**AIM OF THE TASK**
Which of the lines in the data mention the string "held"? List them all.

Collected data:
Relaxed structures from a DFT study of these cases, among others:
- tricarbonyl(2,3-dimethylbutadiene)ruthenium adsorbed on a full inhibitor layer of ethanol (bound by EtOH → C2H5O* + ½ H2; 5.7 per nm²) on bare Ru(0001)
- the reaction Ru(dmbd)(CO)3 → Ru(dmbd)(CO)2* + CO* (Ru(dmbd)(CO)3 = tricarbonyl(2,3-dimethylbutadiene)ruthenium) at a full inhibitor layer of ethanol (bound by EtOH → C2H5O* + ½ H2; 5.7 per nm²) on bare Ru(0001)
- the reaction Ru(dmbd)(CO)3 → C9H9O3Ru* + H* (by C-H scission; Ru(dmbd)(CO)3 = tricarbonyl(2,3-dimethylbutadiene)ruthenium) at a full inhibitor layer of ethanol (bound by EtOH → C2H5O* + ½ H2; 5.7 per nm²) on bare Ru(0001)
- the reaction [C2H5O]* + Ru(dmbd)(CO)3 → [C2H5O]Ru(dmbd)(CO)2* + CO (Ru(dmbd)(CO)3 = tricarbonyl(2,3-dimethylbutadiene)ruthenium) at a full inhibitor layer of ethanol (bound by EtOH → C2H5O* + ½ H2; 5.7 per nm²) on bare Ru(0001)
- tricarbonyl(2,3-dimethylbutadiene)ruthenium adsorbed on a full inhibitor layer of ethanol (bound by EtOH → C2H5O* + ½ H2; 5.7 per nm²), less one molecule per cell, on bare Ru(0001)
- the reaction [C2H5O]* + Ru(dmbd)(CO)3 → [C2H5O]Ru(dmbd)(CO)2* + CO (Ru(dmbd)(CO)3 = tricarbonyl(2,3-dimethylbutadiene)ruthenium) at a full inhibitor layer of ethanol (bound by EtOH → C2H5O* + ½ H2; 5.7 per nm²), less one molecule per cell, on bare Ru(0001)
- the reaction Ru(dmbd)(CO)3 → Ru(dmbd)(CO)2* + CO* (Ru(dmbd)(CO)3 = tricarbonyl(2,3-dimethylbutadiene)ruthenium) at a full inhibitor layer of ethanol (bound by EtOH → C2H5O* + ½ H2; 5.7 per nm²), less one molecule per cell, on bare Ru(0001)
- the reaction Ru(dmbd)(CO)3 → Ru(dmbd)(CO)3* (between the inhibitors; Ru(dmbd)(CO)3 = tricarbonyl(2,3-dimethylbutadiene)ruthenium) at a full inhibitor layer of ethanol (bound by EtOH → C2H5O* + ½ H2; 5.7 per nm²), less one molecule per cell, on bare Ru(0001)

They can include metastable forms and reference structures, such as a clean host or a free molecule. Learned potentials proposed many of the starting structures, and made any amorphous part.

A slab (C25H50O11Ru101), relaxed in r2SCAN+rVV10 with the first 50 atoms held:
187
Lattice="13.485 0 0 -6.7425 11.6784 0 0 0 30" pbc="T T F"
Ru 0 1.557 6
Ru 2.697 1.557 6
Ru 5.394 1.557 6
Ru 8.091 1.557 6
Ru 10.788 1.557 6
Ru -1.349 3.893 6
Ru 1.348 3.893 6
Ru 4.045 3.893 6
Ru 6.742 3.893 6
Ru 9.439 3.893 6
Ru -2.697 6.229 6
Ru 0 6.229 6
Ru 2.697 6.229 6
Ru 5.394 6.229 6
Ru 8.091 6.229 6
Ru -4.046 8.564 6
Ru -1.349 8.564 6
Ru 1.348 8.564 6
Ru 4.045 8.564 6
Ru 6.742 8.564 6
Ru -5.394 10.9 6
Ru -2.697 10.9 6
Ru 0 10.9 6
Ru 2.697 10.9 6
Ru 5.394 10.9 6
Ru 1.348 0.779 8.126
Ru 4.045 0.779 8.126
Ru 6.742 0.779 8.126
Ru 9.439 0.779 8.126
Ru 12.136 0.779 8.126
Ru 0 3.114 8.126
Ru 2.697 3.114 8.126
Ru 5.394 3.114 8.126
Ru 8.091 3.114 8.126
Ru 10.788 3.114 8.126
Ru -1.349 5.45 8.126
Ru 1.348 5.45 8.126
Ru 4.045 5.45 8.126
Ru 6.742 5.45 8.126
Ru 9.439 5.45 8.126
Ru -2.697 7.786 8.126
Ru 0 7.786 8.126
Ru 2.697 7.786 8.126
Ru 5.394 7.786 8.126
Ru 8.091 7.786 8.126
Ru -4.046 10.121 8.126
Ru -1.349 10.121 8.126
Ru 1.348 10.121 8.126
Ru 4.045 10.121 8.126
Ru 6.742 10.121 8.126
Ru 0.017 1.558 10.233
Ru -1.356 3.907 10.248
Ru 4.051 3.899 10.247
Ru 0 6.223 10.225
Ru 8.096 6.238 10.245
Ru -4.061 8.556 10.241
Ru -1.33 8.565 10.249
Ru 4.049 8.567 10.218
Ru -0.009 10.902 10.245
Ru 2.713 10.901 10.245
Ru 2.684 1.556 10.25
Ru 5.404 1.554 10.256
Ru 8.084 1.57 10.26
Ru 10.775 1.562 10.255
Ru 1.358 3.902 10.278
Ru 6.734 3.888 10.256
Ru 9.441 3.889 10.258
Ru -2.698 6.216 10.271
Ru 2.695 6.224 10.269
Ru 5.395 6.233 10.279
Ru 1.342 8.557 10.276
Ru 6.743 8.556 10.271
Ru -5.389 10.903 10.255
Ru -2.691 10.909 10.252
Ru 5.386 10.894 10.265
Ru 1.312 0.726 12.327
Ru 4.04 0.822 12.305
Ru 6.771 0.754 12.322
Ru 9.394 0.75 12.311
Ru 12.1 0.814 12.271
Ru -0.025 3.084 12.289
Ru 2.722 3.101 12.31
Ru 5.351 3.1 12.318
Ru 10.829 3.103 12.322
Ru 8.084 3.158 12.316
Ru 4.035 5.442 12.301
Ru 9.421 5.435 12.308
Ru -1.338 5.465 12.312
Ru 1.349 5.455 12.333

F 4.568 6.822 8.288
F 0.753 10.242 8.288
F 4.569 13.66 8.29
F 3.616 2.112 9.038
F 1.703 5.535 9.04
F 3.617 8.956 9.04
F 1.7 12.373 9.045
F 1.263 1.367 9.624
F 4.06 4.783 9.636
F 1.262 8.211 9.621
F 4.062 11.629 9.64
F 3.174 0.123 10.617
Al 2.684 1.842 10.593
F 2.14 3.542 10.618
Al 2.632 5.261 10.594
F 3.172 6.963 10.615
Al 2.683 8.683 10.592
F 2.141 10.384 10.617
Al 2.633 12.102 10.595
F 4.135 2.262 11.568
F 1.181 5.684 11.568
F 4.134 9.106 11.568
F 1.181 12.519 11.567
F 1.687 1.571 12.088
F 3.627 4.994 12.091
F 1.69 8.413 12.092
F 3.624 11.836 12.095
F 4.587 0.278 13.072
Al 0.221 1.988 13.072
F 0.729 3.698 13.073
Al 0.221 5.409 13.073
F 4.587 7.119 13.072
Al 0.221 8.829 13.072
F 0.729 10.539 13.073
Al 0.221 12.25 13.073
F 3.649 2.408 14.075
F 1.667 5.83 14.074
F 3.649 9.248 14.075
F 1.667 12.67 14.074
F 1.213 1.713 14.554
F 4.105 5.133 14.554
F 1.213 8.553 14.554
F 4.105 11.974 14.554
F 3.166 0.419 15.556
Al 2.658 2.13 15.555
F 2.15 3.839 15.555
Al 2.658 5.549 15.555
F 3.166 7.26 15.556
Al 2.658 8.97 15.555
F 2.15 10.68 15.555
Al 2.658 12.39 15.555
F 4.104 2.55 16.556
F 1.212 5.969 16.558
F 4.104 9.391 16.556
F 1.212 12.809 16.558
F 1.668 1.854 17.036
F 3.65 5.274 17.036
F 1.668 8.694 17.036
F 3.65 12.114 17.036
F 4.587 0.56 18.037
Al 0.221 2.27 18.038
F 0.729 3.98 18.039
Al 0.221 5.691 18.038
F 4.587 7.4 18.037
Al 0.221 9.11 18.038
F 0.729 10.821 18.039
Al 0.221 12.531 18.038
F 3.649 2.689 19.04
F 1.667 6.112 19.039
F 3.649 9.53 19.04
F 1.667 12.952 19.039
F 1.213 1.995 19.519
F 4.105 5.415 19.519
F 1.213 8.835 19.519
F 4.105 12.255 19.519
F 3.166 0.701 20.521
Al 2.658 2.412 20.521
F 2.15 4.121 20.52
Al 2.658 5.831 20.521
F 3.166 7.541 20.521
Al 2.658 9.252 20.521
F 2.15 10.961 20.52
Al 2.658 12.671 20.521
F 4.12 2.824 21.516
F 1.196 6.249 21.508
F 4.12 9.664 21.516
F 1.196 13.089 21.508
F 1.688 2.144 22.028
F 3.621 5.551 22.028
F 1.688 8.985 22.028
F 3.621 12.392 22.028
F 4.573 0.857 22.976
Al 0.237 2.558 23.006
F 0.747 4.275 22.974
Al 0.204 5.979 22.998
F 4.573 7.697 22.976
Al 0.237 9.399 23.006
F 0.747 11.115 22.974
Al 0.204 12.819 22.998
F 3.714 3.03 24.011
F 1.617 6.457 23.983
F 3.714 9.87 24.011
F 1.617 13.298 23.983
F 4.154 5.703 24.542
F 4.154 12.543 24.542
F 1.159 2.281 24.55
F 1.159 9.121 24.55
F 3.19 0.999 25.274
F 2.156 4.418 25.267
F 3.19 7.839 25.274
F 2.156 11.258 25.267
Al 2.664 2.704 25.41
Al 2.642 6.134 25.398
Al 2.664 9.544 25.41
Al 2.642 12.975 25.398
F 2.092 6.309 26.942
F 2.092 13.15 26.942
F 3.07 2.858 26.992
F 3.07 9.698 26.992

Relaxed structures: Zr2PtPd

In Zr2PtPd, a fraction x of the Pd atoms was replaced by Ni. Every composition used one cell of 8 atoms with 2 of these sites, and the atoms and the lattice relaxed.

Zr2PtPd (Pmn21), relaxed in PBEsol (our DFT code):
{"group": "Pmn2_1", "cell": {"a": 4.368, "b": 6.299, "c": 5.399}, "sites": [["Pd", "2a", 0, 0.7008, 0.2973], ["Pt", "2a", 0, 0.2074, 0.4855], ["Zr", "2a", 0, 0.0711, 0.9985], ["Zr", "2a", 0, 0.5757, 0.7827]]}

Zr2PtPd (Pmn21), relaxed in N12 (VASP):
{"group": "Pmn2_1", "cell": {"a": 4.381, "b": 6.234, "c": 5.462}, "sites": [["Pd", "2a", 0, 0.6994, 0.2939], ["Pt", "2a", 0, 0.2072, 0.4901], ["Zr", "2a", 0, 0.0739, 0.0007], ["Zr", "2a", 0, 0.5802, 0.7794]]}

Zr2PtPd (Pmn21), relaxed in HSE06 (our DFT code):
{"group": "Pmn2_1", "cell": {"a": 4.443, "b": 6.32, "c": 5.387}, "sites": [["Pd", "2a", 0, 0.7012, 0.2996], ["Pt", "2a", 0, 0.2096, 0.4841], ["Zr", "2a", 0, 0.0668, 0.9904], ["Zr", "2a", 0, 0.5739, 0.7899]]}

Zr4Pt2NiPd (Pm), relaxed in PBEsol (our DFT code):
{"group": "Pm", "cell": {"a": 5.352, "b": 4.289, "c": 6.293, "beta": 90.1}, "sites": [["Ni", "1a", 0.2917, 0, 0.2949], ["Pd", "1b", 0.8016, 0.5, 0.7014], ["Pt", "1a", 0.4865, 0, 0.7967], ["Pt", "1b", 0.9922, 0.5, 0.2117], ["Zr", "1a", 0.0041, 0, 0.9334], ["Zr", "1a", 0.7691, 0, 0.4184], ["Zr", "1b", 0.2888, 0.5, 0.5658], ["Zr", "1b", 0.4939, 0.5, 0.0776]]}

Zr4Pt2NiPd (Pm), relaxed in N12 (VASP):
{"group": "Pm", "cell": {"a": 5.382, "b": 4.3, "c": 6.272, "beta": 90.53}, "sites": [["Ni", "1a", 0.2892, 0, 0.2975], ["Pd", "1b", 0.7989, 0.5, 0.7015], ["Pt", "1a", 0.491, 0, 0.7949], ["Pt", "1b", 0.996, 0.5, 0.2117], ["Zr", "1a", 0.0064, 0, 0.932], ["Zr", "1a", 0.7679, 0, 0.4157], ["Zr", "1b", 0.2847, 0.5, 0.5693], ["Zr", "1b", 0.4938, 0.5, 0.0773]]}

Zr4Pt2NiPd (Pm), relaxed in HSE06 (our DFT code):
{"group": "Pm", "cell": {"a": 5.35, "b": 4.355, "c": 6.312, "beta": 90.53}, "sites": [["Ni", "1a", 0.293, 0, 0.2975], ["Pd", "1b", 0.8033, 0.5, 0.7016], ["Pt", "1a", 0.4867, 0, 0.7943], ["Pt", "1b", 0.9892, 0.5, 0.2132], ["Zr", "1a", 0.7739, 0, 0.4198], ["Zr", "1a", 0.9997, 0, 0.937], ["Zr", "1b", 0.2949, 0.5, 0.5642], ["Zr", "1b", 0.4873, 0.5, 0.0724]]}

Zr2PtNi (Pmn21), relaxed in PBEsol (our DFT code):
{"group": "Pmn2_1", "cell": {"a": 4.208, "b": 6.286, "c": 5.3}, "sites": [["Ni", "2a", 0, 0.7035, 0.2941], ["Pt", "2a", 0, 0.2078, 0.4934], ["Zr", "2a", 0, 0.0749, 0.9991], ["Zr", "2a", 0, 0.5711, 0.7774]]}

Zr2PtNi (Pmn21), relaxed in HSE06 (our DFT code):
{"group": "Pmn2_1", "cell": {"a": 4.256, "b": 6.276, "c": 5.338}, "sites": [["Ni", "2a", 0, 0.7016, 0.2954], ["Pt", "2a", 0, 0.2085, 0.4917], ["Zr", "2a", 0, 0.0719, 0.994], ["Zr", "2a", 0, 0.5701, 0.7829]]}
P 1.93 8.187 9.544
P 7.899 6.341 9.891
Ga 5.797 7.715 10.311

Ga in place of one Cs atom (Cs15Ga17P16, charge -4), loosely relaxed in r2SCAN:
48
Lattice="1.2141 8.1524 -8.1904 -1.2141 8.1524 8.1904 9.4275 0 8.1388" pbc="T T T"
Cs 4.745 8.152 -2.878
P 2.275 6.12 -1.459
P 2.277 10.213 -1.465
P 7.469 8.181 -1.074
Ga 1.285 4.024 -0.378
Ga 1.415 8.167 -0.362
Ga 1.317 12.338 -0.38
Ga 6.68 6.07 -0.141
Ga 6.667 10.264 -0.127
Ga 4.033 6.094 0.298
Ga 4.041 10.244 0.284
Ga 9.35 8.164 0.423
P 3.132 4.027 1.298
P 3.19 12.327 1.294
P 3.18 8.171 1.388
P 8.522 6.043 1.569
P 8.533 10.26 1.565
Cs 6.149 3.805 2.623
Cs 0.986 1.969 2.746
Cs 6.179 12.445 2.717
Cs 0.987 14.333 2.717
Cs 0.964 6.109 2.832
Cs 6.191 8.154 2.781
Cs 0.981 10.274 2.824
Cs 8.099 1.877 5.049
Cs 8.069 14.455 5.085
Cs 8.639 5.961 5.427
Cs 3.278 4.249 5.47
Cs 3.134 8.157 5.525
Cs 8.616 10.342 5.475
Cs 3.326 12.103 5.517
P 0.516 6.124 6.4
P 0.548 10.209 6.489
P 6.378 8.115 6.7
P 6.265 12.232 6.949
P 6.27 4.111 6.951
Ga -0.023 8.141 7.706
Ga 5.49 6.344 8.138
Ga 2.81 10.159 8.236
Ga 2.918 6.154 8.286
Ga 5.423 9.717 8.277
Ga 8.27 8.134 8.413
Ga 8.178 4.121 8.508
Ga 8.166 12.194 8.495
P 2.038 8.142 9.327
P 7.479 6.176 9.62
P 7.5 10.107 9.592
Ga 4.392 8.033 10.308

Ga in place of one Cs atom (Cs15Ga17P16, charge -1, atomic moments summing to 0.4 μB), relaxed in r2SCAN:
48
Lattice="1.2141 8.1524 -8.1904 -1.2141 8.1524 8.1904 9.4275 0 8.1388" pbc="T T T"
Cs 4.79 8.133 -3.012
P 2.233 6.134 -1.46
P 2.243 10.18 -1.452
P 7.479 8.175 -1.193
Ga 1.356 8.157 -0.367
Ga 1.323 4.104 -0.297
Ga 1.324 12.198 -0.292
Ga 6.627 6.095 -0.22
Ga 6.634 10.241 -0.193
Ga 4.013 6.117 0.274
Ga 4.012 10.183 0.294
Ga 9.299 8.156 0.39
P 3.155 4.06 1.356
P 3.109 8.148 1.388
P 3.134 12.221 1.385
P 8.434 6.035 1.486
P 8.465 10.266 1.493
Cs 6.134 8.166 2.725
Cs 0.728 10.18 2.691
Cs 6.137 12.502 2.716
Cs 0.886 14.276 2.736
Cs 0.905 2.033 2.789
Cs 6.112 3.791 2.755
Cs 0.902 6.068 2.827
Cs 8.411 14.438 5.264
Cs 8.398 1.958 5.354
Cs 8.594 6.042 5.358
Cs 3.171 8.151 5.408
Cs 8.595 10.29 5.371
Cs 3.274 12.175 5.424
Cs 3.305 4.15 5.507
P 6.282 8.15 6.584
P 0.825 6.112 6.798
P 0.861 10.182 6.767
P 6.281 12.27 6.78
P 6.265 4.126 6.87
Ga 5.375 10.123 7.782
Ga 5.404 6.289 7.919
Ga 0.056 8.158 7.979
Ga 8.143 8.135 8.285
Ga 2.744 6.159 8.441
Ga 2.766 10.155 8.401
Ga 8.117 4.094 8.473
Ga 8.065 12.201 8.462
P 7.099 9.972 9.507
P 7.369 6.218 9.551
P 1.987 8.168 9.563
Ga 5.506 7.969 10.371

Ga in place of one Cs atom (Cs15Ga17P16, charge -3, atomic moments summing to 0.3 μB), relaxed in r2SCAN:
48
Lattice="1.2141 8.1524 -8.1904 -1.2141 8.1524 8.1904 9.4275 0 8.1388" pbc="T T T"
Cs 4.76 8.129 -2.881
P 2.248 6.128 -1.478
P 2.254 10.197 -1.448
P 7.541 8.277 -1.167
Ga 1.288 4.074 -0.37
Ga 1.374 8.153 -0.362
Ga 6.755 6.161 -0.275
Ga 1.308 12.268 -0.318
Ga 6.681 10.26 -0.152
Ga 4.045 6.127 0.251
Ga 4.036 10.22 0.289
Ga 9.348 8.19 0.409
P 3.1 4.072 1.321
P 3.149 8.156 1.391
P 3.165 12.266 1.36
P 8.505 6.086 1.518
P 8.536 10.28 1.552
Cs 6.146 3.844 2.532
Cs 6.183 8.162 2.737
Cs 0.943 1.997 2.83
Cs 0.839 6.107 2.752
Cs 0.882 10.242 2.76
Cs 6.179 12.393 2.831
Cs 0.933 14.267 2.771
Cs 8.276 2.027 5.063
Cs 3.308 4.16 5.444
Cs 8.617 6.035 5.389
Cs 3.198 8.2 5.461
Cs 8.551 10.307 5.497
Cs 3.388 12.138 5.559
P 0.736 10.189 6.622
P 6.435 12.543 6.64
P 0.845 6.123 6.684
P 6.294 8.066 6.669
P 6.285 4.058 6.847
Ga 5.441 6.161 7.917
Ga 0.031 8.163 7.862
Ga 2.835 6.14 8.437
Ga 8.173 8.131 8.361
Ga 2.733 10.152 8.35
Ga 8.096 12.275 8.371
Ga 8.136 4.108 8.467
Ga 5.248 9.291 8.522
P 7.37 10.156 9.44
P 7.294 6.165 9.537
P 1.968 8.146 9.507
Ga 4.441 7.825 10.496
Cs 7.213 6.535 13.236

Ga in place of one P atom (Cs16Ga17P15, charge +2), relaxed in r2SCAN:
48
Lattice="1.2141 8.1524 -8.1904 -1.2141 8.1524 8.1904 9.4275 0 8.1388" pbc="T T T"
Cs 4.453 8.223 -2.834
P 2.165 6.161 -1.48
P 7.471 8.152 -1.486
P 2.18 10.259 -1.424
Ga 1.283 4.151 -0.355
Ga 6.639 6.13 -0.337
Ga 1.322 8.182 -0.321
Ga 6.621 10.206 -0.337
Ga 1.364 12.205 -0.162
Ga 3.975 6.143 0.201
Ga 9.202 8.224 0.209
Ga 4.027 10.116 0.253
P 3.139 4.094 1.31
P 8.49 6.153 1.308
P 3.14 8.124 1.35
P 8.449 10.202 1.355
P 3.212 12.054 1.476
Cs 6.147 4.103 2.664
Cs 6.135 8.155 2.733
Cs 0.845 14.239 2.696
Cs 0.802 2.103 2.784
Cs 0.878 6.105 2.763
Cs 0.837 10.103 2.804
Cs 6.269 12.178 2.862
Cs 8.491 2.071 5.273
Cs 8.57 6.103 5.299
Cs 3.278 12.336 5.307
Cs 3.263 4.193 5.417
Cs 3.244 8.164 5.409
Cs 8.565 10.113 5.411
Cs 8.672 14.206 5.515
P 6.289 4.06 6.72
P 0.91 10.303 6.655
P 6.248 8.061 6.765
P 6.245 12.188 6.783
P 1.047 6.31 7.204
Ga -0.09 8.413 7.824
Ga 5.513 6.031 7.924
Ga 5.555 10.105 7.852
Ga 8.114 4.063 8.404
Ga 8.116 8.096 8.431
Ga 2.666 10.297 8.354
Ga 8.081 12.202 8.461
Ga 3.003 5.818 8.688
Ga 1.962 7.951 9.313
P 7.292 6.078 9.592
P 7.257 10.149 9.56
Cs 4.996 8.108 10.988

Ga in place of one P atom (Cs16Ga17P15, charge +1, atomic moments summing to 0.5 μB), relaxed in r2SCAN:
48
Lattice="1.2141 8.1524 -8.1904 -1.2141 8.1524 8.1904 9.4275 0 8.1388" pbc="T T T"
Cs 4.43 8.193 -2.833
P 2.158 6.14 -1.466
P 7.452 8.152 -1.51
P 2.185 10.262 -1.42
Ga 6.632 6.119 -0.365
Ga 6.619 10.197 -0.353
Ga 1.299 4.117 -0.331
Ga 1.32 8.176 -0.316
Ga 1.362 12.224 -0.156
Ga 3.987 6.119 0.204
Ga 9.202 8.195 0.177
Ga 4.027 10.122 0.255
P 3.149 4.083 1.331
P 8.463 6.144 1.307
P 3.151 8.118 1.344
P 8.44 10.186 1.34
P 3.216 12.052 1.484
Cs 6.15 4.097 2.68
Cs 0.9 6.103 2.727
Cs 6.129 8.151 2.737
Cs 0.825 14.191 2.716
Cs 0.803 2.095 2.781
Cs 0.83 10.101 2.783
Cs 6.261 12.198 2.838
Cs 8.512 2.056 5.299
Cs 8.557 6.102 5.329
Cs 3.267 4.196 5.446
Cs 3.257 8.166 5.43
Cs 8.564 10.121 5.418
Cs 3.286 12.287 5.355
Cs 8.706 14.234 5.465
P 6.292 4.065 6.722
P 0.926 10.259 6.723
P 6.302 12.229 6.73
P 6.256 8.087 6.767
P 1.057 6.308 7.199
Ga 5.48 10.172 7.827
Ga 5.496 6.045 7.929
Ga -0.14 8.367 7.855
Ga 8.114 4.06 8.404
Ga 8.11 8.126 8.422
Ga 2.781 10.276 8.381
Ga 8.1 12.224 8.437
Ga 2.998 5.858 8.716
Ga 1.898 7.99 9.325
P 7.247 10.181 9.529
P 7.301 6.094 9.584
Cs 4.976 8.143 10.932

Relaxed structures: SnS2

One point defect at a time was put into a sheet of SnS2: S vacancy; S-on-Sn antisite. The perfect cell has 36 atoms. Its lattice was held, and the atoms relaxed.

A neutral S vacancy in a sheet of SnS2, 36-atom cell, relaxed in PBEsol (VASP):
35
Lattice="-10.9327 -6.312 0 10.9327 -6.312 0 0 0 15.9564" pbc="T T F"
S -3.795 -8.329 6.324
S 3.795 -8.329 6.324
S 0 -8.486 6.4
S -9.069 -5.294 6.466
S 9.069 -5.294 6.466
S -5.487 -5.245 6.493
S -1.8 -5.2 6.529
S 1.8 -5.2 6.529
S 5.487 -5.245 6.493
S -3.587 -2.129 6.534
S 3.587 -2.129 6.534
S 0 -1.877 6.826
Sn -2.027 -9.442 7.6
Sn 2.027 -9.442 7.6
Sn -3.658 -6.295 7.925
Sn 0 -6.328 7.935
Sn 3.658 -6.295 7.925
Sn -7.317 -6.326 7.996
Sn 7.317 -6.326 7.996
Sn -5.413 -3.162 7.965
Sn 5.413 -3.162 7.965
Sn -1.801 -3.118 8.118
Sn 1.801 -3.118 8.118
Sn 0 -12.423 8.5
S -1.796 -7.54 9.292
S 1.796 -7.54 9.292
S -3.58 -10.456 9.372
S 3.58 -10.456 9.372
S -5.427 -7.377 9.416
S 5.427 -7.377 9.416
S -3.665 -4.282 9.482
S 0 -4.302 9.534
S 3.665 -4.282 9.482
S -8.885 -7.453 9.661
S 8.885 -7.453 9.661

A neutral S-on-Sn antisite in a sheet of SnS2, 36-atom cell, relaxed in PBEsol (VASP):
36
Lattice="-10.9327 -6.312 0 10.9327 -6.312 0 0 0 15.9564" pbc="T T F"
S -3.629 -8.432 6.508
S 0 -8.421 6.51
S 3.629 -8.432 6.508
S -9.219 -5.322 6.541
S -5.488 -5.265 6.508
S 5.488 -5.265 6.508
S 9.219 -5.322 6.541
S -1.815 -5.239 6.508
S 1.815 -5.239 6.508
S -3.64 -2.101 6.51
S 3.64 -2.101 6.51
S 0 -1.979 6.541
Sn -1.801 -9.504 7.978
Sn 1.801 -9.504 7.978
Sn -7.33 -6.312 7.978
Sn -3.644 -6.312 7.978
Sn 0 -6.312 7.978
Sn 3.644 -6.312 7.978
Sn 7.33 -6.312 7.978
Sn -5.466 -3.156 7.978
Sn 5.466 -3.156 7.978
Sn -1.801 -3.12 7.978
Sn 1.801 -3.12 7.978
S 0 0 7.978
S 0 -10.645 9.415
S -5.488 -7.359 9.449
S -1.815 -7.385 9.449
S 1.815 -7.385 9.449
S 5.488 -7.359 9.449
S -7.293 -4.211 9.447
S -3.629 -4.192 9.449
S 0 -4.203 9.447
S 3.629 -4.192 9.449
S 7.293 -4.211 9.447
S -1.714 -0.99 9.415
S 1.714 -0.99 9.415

**RESULT OF THE EXERCISE**
A slab (C25H50O11Ru101), relaxed in r2SCAN+rVV10 with the first 50 atoms held:
One point defect at a time was put into a sheet of SnS2: S vacancy; S-on-Sn antisite. The perfect cell has 36 atoms. Its lattice was held, and the atoms relaxed.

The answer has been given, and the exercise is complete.